A substantial amount of research indicates that interventions that are designed to prepare students for college early in their academic trajectory and provide support along their college careers has a significant positive effect on student enrollment, persistence, and graduation. Guidance and support help students determine the universities they should apply to, show them how to navigate the application process and supply information about the various financial aid options that might be available to them. One study in particular found that high-achieving low-income students who received information about colleges and financial aid were actually more likely to enroll in selective universities than their more advantaged counterparts. Without this kind of support, the process can be too complex to navigate alone and many first-generation, low-income students fall through the cracks.

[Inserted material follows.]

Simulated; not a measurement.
{"property": "core-level binding energies and their shifts (XPS)", "surface": "bare RuAl(110)", "species": "The face's own top atoms, with nothing added.", "structure_from": "r²SCAN+rVV10 in our DFT code relaxed it.", "series": ["Core levels of bare silicides and aluminides, changing the compound"], "slab": "The slab was cut from the bulk crystal, with 4 atomic layers. The lowest 2 are held at the bulk's places. Here its cell has 32 Ru and 32 Al in all, on 1.00 nm².", "definition": "A binding energy is the energy that takes one electron out of that atom's core shell, with the other electrons relaxed and the nuclei held, as in the main line of an X-ray photoelectron spectrum (XPS). It counts from the Fermi level. For a shift from a gas, the clean face's work function is added. A shift is this line less the other, so that a positive one is a higher binding energy. Its initial-state part is the change in the depth of the shell's Kohn–Sham level without a hole, and its final-state part is the rest, which is negative where the hole is better screened. Satellites, multiplets and vibrations are left out.", "method": "Plane-wave PAW DFT in VASP 6.6.1, in r²SCAN, RPBE and PBEsol, all on that one structure, with a cutoff of 450 eV, real-space projectors, Gaussian smearing of 0.15 eV, a Γ-centred 3×3 mesh, and the Coulomb kernel cut off across the vacuum. The PAW files are Ru and Al_GW. Each energy is the difference of two self-consistent total energies, with and without the hole (ΔSCF). The hole is spherical and has no spin, and the rest of the core is frozen. The runs have no spin. The electron goes to the Fermi level. Our own classical correction, for a charge and its mirror image with the calculated dipole, takes out the repulsion of the hole's periodic images. Charges are Bader's, from critic2, and count the hole's own. They're only a rough guide to a shift, since a hole makes its atom's basin swell, and the border between two atoms of one element moves easily. A bond here is a distance within about 0.4 Å of the sum of two covalent radii.", "scale": "The calculation gives only differences, so each functional is made to match one measured line of each element, which no shift depends on: Ru 3d5/2 at 280 eV from the Fermi level in ruthenium (as given by the X-Ray Data Booklet); Al 2p3/2 at 72.7 eV from the Fermi level in aluminium (as given by Preobrajenski et al., 2021).", "known_errors": "Our lab check was on faces of metals, clean and with atoms or small molecules. r²SCAN missed 19 measured shifts of the substrate's own top atoms by 0.07 eV on average, or 20% of their mean size (RPBE by 0.06 eV and PBEsol by 0.06 eV), and by 0.1 at most, and had the right sign in 15 of the 15 of 0.2 eV or more. It missed 34 binding energies by 0.20 eV on average, or 0.05% (RPBE by 0.26 eV and PBEsol by 0.27 eV), and by 0.7 at most. In a change of those from one species or surface to another it missed by 0.29 eV, or 23% of the changes' mean size. That met our own marks. It had no case like this one, with such a species on this sort of substrate, so these values' errors may be larger. The scale of Ru and Al is set in a metallic crystal, and carries over to other materials less well. On such scales r²SCAN's binding energies of gases were off from measurements by -0.1 to +0.1 eV for Sn, -1.2 to -0.3 eV for Ti, -1.1 to -0.3 eV for Cr, +0.3 to +0.4 eV for Fe and +0.2 to +0.9 eV for Co (at most 0.3%), and no other element was tested. A distance between such a line and another element's has that error too, and shifts between like compounds should be surer. In the tests by which we chose the PAW files, r²SCAN's shifts between molecules differed on average from those of all-electron PySCF, whose whole core relaxes, by 0.32 eV for Ru (5%; 3 molecules; 0.07 eV in the final-state part alone) and 0.11 eV for Al (5%; 6 molecules; 0.07 eV in the final-state part alone). In tests on Al, Cu or Ru, a line moved by 0.02 eV on average and 0.07 at most with the holes twice as far apart, at the same coverage (6 holes, in PBEsol); by 0.01 eV on average and 0.02 at most with a finer k-mesh (6 holes, in PBEsol); by 0.04 eV on average and 0.14 at most with a cutoff of 600 eV and exact projectors (6 holes, in r²SCAN). At the top of a tall species the holes' distance moved one by 0.11 eV. No thicker slab of a metal was tested. A line also depends on its structure: bonds 0.02 Å shorter moved one molecule's Hf 4f by 0.22 eV.", "substrate": {"about": "Its own lines are of a hole in a supercell of 128 atoms of the bulk crystal, at the slab's calculated lattice. The scales' crystals have lattices of their own, so even a pure metal's line can differ a little from the one that sets its scale.", "binding_energy_eV": {"Ru 3d5/2": {"r²SCAN": 278.67, "RPBE": 278.71, "PBEsol": 278.68}, "Al 2p3/2": {"r²SCAN": 71.62, "RPBE": 71.71, "PBEsol": 71.67}}, "clean_face's_work_function_eV": {"r²SCAN": 4.75, "RPBE": 4.58, "PBEsol": 4.8}}, "lines": [{"line": "Ru 3d5/2", "atom": "Ru1", "which_is": "Ru bonded to 6 Al and 4 Ru", "atoms_like_it_with_itself": 8, "bond_lengths_ang": {"Al": [2.57, 2.57, 2.58, 2.58, 2.58, 2.58], "Ru": [2.97, 2.97, 2.98, 2.98]}, "height_over_the_clean_face's_outermost_heavy_atom_ang": 0.0, "binding_energy_eV": {"r²SCAN": 278.53, "RPBE": 278.57, "PBEsol": 278.56}, "shifts": [{"from": "the substrate's own line", "eV": {"r²SCAN": -0.13, "RPBE": -0.14, "PBEsol": -0.12}, "initial-state_part_in_r²SCAN_eV": 0.0, "final-state_part_in_r²SCAN_eV": -0.13}], "in_r²SCAN": {"bader_charge_without_and_with_the_hole_e": [-1.76, -1.59], "correction_for_the_hole's_images_already_included_eV": 0.0}}, {"line": "Al 2p3/2", "atom": "Al2", "which_is": "Al bonded to 6 Ru and 4 Al", "atoms_like_it_with_itself": 8, "bond_lengths_ang": {"Ru": [2.56, 2.57, 2.58, 2.58, 2.58, 2.58], "Al": [2.96, 2.96, 2.98, 2.98]}, "height_over_the_clean_face's_outermost_heavy_atom_ang": 0.0, "binding_energy_eV": {"r²SCAN": 71.71, "RPBE": 71.81, "PBEsol": 71.82}, "shifts": [{"from": "the substrate's own line", "eV": {"r²SCAN": 0.09, "RPBE": 0.11, "PBEsol": 0.15}, "initial-state_part_in_r²SCAN_eV": 0.34, "final-state_part_in_r²SCAN_eV": -0.25}], "in_r²SCAN": {"bader_charge_without_and_with_the_hole_e": [1.64, 0.26], "correction_for_the_hole's_images_already_included_eV": 0.0}}, {"line": "Al 2p3/2", "atom": "Al3", "which_is": "Al bonded to 8 Ru and 6 Al", "atoms_like_it_with_itself": 8, "bond_lengths_ang": {"Ru": "2.56 to 2.58", "Al": [2.96, 2.96, 2.96, 2.96, 2.98, 2.98]}, "height_over_the_clean_face's_outermost_heavy_atom_ang": -2.1, "binding_energy_eV": {"r²SCAN": 71.68, "RPBE": 71.78, "PBEsol": 71.75}, "shifts": [{"from": "the substrate's own line", "eV": {"r²SCAN": 0.06, "RPBE": 0.07, "PBEsol": 0.08}, "initial-state_part_in_r²SCAN_eV": 0.04, "final-state_part_in_r²SCAN_eV": 0.02}], "in_r²SCAN": {"bader_charge_without_and_with_the_hole_e": [2.07, 0.59], "correction_for_the_hole's_images_already_included_eV": 0.0}}, {"line": "Ru 3d5/2", "atom": "Ru4", "which_is": "Ru bonded to 8 Al and 6 Ru", "atoms_like_it_with_itself": 8, "bond_lengths_ang": {"Al": "2.56 to 2.58", "Ru": [2.96, 2.96, 2.97, 2.97, 2.98, 2.98]}, "height_over_the_clean_face's_outermost_heavy_atom_ang": -2.1, "binding_energy_eV": {"r²SCAN": 278.81, "RPBE": 278.84, "PBEsol": 278.82}, "shifts": [{"from": "the substrate's own line", "eV": {"r²SCAN": 0.14, "RPBE": 0.14, "PBEsol": 0.14}, "initial-state_part_in_r²SCAN_eV": 0.08, "final-state_part_in_r²SCAN_eV": 0.06}], "in_r²SCAN": {"bader_charge_without_and_with_the_hole_e": [-1.96, -1.77], "correction_for_the_hole's_images_already_included_eV": 0.0}}], "agreement_of_the_functionals": {"shifts_whose_sign_they_agree_on": 2, "shifts_whose_sign_they_disagree_on": 0, "other_shifts_within_0.1_eV_of_zero_in_one_or_more": 2, "their_mean_span": "0.02 eV, or 23% of the shifts' mean size"}, "structure": {"about": "In Å, with z along the outward normal. The atoms with lines are numbered, and the slab's nearest atoms follow.", "cell_ang": [[11.907, 0.0, 0.0], [-5.954, 8.42, 0.0], [0.0, 0.0, 17.0]], "atoms": ["Ru1 0.00 0.00 0.00", "Al2 1.49 2.10 -0.01", "Al3 1.49 0.00 -2.10", "Ru4 0.00 -2.11 -2.10", "Ru 2.98 0.00 -4.19", "Ru 0.00 0.00 -4.19", "Al -1.49 -2.11 -4.19", "Al 1.49 -2.11 -4.19", "Ru 2.98 2.10 -2.10", "Al -1.49 -2.11 -0.01", "Ru 0.00 2.10 -2.10", "Al -1.49 0.00 -2.10", "Ru 2.98 0.00 0.00", "Al 1.49 -2.10 -0.01", "Ru 2.98 -2.11 -2.10", "Al -1.49 -4.21 -2.10", "Al 1.49 -4.21 -2.10", "Ru -2.98 -4.21 0.00", "Ru -5.95 -4.21 0.00", "Al -1.49 2.10 -0.01", "Ru 0.00 -4.21 -4.19", "Al 1.49 2.10 -4.19", "Al -4.47 -4.21 -2.10", "Ru 0.00 -4.21 0.00", "Ru -2.98 -2.11 -2.10", "Al 4.46 0.00 -2.10", "Ru -2.98 0.00 0.00", "Al 4.46 2.10 -0.01"]}, "run_times": ["the ground state of a slab in VASP, in PBEsol and then RPBE and then r²SCAN (64 atoms): 916 s on 16 vCPUs (AMD EPYC).", "a core hole of a slab in VASP, in PBEsol and then RPBE and then r²SCAN, 4 runs (64 atoms): 454 to 944 s each on 16 vCPUs (AMD EPYC, Intel Xeon).", "the ground state of a crystal in VASP, in PBEsol and then RPBE and then r²SCAN (128 atoms): 4,748 s on 16 vCPUs (AMD EPYC).", "a core hole of a crystal in VASP, in PBEsol and then RPBE and then r²SCAN, 2 runs (128 atoms): 4,164 to 5,991 s each on 16 vCPUs (AMD EPYC)."]}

Even high-achieving Latino students overwhelmingly attend a two-year college—a phenomenon called under matching. In 2010, 46 percent of Latinos who graduated from California’s top-performing high schools (ranked in the top 10 percent of Academic Performance Index scores) enrolled in a California Community College—a rate higher than that of their White (27 percent), African-American (23 percent) and Asian (19 percent) counterparts. One study found that a critical determinant of under matching was students’ and parents’ lack of information about differences among various colleges and universities, the admissions process, and financial aid. As a result, students do not apply to more elite institutions for which they are eligible and from which they are more likely to graduate.
Once in college, major challenges persist for Latino students to walk across the graduation stage. Our research found that a significant number of college students are deemed not ready for college-level courses and are placed in remedial classes; transfer rates are disturbingly low; and six-year completion rates for Latinos are also low and gaps by race/ethnicity exist in the UC, CSU and community colleges that must be addressed. A few key findings include:
- 85 percent of incoming Latino California Community College students are required to take at least one pre-college class.
- Only 29 percent of Latinos who take a remedial math class in community college persisted through the entire remedial sequence and complete a college-level math course within six years.
- Only 30 percent of Latino California Community College students transferred to a four-year university within six years
- The most recent cohort of Latinos (39 percent) are significantly less likely than Whites (53 percent) to graduate from a California community college within six-years.
- The most recent cohort of Latinos (48 percent) are significantly less likely than Whites (62 percent) to graduate from the California State University system within six-years.
- The most recent cohort of Latinos (75 percent) are significantly less likely than Whites (84 percent) to graduate from the University of California system within six-years.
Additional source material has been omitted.